The company asked for $568 million in damages, but the Netherlands-based Permanent Court of Arbitration — which adjudicated the case — awarded the company $25.1 million, as well as $2.9 million in legal costs, according to Windstream, as cited at the CBC.
The NAFTA trade deal’s chapter 11 includes an “investor-state dispute settlement” mechanism that allows foreign companies from the NAFTA area to sue governments through tribunals if they feel they have been treated unfairly.
These trade-deal dispute mechanisms have come into public focus in recent years, and its inclusion in the recently negotiated Canada-EU free trade agreement was one of the major reasons for protests against the deal across Europe.
Canada is reportedly the most-sued party to NAFTA through this process.

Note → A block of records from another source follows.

- YAu4Sn [P6/mmm]: r²SCAN+SOC DOS within ~0.2 eV of EF 0.420 states/eV per atom
- tetragonal NiMoTi2 [P4/mmm]: DFT (PBEsol) DOS within ~0.2 eV of EF 0.932 states/eV per atom, VRH shear modulus G 51.52 GPa, isotropic Young's modulus in the Voigt–Reuss–Hill (VRH) scheme 140.8 GPa, second-order elastic constant C11 256.8 GPa, second-order elastic constant C12 165.7 GPa, second-order elastic constant C13 111.7 GPa
- Ti2SnN [R3m]: HSE12s DOS within ~0.2 eV of EF 0.445 states/eV per atom, average band velocity magnitude at EF 4.923 10⁵ m/s
- tetragonal PdCo2FeN [P4/mmm], sheared by +2.25% between the [110] and [001] axes: hybrid DFT (HSE06) DOS within ~0.2 eV of EF 0.243 states/eV per atom, spin polarization near EF -70.48 %, largest single-site spin moment (m_max) 3.293 μB, energy difference ΔE with respect to the unstrained lattice 1.307 meV/atom, stress in shear 1.526 GPa
- rhombohedral FeV3Ta2 [R-3m]: BEEF-vdW DOS within ~0.2 eV of EF 0.970 states/eV per atom
- cubic Ti4BN3 [Pm-3m], using the Zr4BN3 cell parameters: LAK DOS within ~0.2 eV of EF 0.479 states/eV per atom
- tetragonal Pd2PtTi [P4/mmm], using the HfPtPd2 cell parameters: SCAN DOS within ~0.2 eV of EF 0.333 states/eV per atom, average band velocity magnitude at EF 2.662 10⁵ m/s
- L21 AlCo2Mn, (001)-plane biaxial strain: +0.8%: DFT (r2SCAN) DOS within ~0.2 eV of EF 0.591 states/eV per atom, average band velocity magnitude at EF 1.877 10⁵ m/s, spin polarization near EF 26.31 %, largest single-site spin moment (m_max) 2.935 μB, energy difference ΔE with respect to the unstrained lattice 1.225 meV/atom, half-trace of the in-plane stress tensor (compression negative) 2.160 GPa
- cubic NiRhMo6 [Pm-3]: rev-vdW-DF2 DOS within ~0.2 eV of EF 1.230 states/eV per atom
- orthorhombic Ga2In2N3Sb [Amm2]: DFT (PBEsol) (remark: doubtful) DOS within ~0.2 eV of EF 0.158 states/eV per atom
- PdAuZn [I4mm], +0.75% biaxial strain in the (001) plane: HSE12s DOS within ~0.2 eV of EF 0.279 states/eV per atom, average band velocity magnitude at EF 10.24 10⁵ m/s, energy difference ΔE with respect to the unstrained lattice 0.503 meV/atom, half-trace of the in-plane stress tensor (compression negative) 0.686 GPa
- tetragonal Cu2HfTiGe4 [P4mm]: r²SCAN-L DOS within ~0.2 eV of EF 0.452 states/eV per atom
- cubic GaCa3O [Pm-3m], (001)-plane biaxial strain: -0.8%: WC DOS within ~0.2 eV of EF 0.729 states/eV per atom
- cubic Fe5Nb [F-43m], 6 GPa: DFT (PBEsol) DOS within ~0.2 eV of EF 1.191 states/eV per atom, spin polarization near EF -41.19 %, largest single-site spin moment (m_max) 2.641 μB
- Ni2InAuSn2 [P-4m2], on the lattice of Cu2InAuSn2: DFT (PBEsol) DOS within ~0.2 eV of EF 0.532 states/eV per atom
- monoclinic PtSeTe [C2/m], sheared by +0.75% between the [010] and [001] axes: DFT-LDA DOS within ~0.2 eV of EF 0.405 states/eV per atom, energy difference ΔE with respect to the unstrained lattice 0.191 meV/atom, stress in shear 0.366 GPa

1. Bi2IrBa5 (Pnma), 193Ir Mössbauer parameters: r²SCAN+rVV10 isomer shift against Ir metal (Ir) 2.64 mm/s
2. Zn2Ir2Ti3 (Cmmm), 193Ir Mössbauer parameters: r²SCAN isomer shift against Ir metal (Ir) 1.13 mm/s
3. LaYIrGa (Amm2), 193Ir Mössbauer spectrum: r²SCAN isomer shift against Ir metal (Ir) 1.56 mm/s
4. IrCo3Sc4 (Pmmm), 193Ir Mössbauer parameters: r²SCAN isomer shift against Ir metal (Ir) 1.72 mm/s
DFT results

LAK with a full core hole on r²SCAN geometries predicts that an O atom (neighbours Ga at 1.80 Å (which has 4 O), Zn at 1.90 Å (4 O), Zn at 2.01 Å (4 O); 1.72 Å from the defect) at an O vacancy (charge +2; the missing O was bonded to 1 In, 1 Ga and 1 Zn; nearest metals Zn at 1.7 Å, In at 2.3 Å, Ga at 2.3 Å, Ga at 3.3 Å and Zn at 3.5 Å) in low-density amorphous structure of InGaZnO4 at 4.75 grams per cubic centimetre (remark: such values missed their lab check; a learned potential made the glass) has an O K-edge NEXAFS onset shift referenced to the same atom without the defect of -0.17 eV and a shift in the center of gravity of the O K-edge absorption relative to the same atom without the defect of -0.30 eV.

One of five wind turbines, of the Block Island Wind Farm, stands in the water on Oct. 14, 2016 off the shores of Block Island, R.I. (Photo: Don Emmert/AFP via Getty Images)
The tribunal ruled that Ontario didn't do enough to “address the scientific uncertainty” surrounding wind farms, even though the province cited those concerns as the reason for the moratorium, say documents cited by the Globe and Mail. The province also “did little to address the legal and contractual limbo in which Windstream found itself."
"This award is an appropriate first step at remedying the challenges we have faced," said David Mars, co-founder director of Windstream Energy, in a statement. "We look forward to working with the government of Ontario to build this project in accordance with the contract."
Maude Barlow of the Council of Canadians — a group known for its opposition to free trade deals — said the ruling “is another outrageous example of taxpayers having to fund foreign corporations who do not respect the democratic rights of governments to regulate in the interests of their citizens."
The matter should have been settled in a Canadian court, Barlow added in a published statement.
“This is another reason to reject investor-state dispute settlement mechanisms in NAFTA and other trade deals such as CETA [the Canada-EU deal]."